* [EXERCISE] In the passage on lynchings and race riots, why does it say the 1908 Springfield riots were significant? Answer in one to three sentences.

* [TEXT SHOWN]
☆ ☆ ☆

The blacks were forced to hold out their hands while one finger at a
time was chopped off. The fingers were distributed as souvenirs. The
ears of the murderers were cut off. Holbert was beaten severely, his
skull was fractured, and one of his eyes, knocked out with a stick, hung
by a shred from the socket.... The most excruciating form of punishment
consisted in the use of a large corkscrew in the hands of some of the
mob. This instrument was bored into the flesh of the man and the woman,
in the arms, legs, and body, and then pulled out, the spirals tearing
out big pieces of raw, quivering flesh every time it was withdrawn."
In the summer of this same year Georgia was once more the scene of a
horrible lynching, two Negroes, Paul Reed and Will Cato--because of the
murder of the Hodges family six miles from the town on July 20--being
burned at the stake at Statesville under unusually depressing
circumstances. In August, 1908, there were in Springfield, Illinois,
race riots of such a serious nature that a force of six thousand
soldiers was required to quell them. These riots were significant
not only because of the attitude of Northern laborers toward Negro
competition, but also because of the indiscriminate killing of Negroes
by people in the North, this indicating a genuine nationalization of the
Negro Problem. The real climax of violence within the period, however,
was the Atlanta Massacre of Saturday, September 22, 1906.

☆ ☆ ☆

* [LISTED RECORDS]
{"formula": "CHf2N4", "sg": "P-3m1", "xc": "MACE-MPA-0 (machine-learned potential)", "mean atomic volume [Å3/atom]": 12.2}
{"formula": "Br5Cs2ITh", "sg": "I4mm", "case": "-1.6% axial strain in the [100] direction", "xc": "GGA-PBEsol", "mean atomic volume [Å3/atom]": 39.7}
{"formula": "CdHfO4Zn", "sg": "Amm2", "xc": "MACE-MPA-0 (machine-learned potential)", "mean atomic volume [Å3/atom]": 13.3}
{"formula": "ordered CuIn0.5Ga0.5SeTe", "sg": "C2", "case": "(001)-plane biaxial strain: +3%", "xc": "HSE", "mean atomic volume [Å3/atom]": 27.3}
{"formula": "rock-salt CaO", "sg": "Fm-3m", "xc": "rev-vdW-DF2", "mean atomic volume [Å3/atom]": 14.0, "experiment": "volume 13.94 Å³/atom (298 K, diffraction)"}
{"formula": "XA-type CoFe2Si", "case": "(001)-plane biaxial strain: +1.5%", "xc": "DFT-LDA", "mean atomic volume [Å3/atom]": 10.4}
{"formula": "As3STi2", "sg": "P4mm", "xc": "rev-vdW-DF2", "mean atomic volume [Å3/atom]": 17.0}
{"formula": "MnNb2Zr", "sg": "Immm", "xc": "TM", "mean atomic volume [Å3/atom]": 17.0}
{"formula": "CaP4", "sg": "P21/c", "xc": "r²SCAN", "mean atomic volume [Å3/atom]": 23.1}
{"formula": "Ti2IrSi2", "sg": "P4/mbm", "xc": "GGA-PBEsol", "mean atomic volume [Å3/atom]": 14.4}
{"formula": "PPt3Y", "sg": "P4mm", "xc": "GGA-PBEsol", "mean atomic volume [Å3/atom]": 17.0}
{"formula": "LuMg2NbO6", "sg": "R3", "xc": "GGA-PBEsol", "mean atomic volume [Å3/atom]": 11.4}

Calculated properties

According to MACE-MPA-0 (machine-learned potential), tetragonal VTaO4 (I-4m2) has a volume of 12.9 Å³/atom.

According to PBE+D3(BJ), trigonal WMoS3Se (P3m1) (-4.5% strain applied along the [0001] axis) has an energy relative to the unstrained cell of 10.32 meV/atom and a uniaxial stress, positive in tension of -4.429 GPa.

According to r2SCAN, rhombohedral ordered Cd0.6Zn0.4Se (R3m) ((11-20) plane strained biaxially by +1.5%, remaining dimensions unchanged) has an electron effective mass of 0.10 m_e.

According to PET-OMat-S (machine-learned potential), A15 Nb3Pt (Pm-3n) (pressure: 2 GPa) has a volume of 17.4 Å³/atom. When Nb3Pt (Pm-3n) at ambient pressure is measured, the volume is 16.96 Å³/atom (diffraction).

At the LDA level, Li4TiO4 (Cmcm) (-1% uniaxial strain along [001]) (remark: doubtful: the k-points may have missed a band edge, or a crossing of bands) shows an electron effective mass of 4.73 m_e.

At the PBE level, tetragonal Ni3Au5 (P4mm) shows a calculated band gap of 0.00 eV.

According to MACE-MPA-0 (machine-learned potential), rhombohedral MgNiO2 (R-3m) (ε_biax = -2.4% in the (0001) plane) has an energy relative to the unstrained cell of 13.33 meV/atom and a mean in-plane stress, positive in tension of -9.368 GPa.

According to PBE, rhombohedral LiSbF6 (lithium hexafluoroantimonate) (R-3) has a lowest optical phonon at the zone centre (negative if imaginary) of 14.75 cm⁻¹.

☆ ☆ ☆

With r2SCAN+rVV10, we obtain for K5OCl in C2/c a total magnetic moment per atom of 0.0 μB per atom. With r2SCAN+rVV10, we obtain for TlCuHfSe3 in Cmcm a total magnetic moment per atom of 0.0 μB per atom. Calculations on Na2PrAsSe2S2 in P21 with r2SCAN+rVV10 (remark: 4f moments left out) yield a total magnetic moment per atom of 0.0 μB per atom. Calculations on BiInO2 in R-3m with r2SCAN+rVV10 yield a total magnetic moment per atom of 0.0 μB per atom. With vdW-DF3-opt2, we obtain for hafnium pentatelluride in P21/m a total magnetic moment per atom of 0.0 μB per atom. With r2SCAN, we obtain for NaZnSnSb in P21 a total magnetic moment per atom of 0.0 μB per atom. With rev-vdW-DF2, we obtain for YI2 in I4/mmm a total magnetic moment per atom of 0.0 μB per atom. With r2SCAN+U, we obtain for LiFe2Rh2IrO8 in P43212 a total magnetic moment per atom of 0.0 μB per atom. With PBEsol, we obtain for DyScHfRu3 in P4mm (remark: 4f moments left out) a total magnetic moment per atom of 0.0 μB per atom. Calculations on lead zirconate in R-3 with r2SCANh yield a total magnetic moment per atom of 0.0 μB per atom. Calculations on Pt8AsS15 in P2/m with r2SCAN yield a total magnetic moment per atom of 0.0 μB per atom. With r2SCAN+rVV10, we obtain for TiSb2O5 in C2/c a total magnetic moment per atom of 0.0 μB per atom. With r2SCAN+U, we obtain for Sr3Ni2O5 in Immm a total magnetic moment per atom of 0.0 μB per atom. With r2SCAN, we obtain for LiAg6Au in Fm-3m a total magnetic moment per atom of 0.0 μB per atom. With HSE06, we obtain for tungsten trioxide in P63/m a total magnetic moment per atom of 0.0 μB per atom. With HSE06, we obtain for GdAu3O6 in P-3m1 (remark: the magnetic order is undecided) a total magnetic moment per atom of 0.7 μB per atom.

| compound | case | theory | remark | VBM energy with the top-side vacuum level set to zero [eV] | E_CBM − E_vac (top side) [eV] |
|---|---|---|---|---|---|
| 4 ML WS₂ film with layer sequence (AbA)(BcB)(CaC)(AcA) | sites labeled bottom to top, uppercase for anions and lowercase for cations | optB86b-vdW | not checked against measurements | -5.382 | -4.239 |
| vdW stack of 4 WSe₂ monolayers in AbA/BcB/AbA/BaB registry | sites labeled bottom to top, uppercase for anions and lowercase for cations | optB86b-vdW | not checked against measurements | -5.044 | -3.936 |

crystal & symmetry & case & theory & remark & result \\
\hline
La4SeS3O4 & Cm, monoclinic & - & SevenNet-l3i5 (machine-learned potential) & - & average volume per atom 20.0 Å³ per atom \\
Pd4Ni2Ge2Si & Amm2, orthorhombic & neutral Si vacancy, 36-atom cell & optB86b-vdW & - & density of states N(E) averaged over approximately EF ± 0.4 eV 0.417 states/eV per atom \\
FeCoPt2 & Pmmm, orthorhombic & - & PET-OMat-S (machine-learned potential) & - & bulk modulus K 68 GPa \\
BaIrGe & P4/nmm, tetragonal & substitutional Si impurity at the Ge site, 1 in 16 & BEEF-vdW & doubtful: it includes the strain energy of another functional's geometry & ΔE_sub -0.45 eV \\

☆ ☆ ☆

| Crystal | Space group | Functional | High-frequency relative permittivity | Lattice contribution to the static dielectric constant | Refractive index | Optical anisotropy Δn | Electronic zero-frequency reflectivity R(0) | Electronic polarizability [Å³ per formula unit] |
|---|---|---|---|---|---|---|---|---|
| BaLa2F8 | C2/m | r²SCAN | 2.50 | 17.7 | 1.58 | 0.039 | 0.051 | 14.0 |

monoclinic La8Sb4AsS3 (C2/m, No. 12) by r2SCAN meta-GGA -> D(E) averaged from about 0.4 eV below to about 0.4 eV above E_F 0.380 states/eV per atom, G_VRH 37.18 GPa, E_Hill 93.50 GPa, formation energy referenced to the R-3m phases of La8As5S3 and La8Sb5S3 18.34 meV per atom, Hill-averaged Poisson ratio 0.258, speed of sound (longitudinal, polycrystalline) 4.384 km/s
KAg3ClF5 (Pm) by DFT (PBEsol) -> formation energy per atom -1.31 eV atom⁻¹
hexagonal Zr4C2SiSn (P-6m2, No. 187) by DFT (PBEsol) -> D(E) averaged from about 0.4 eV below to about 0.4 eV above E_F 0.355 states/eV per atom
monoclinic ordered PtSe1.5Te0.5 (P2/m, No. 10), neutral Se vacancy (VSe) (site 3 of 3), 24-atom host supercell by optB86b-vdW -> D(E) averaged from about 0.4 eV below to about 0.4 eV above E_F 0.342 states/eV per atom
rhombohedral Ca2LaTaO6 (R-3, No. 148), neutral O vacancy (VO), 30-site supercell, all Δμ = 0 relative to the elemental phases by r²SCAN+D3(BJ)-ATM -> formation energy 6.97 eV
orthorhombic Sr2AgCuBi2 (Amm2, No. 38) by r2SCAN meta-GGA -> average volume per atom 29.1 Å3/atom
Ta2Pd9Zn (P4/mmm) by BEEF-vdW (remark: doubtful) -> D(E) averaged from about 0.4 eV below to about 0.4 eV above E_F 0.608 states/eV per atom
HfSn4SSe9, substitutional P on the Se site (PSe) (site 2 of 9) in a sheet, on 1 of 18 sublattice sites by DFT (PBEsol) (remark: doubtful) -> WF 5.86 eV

☆ ☆ ☆

* [RESULT OF THIS EXERCISE] The passage says the Springfield riots were significant for two reasons. They showed the attitude of Northern laborers toward Negro competition. They also involved the indiscriminate killing of Negroes by people in the North, which indicated a genuine nationalization of the Negro Problem.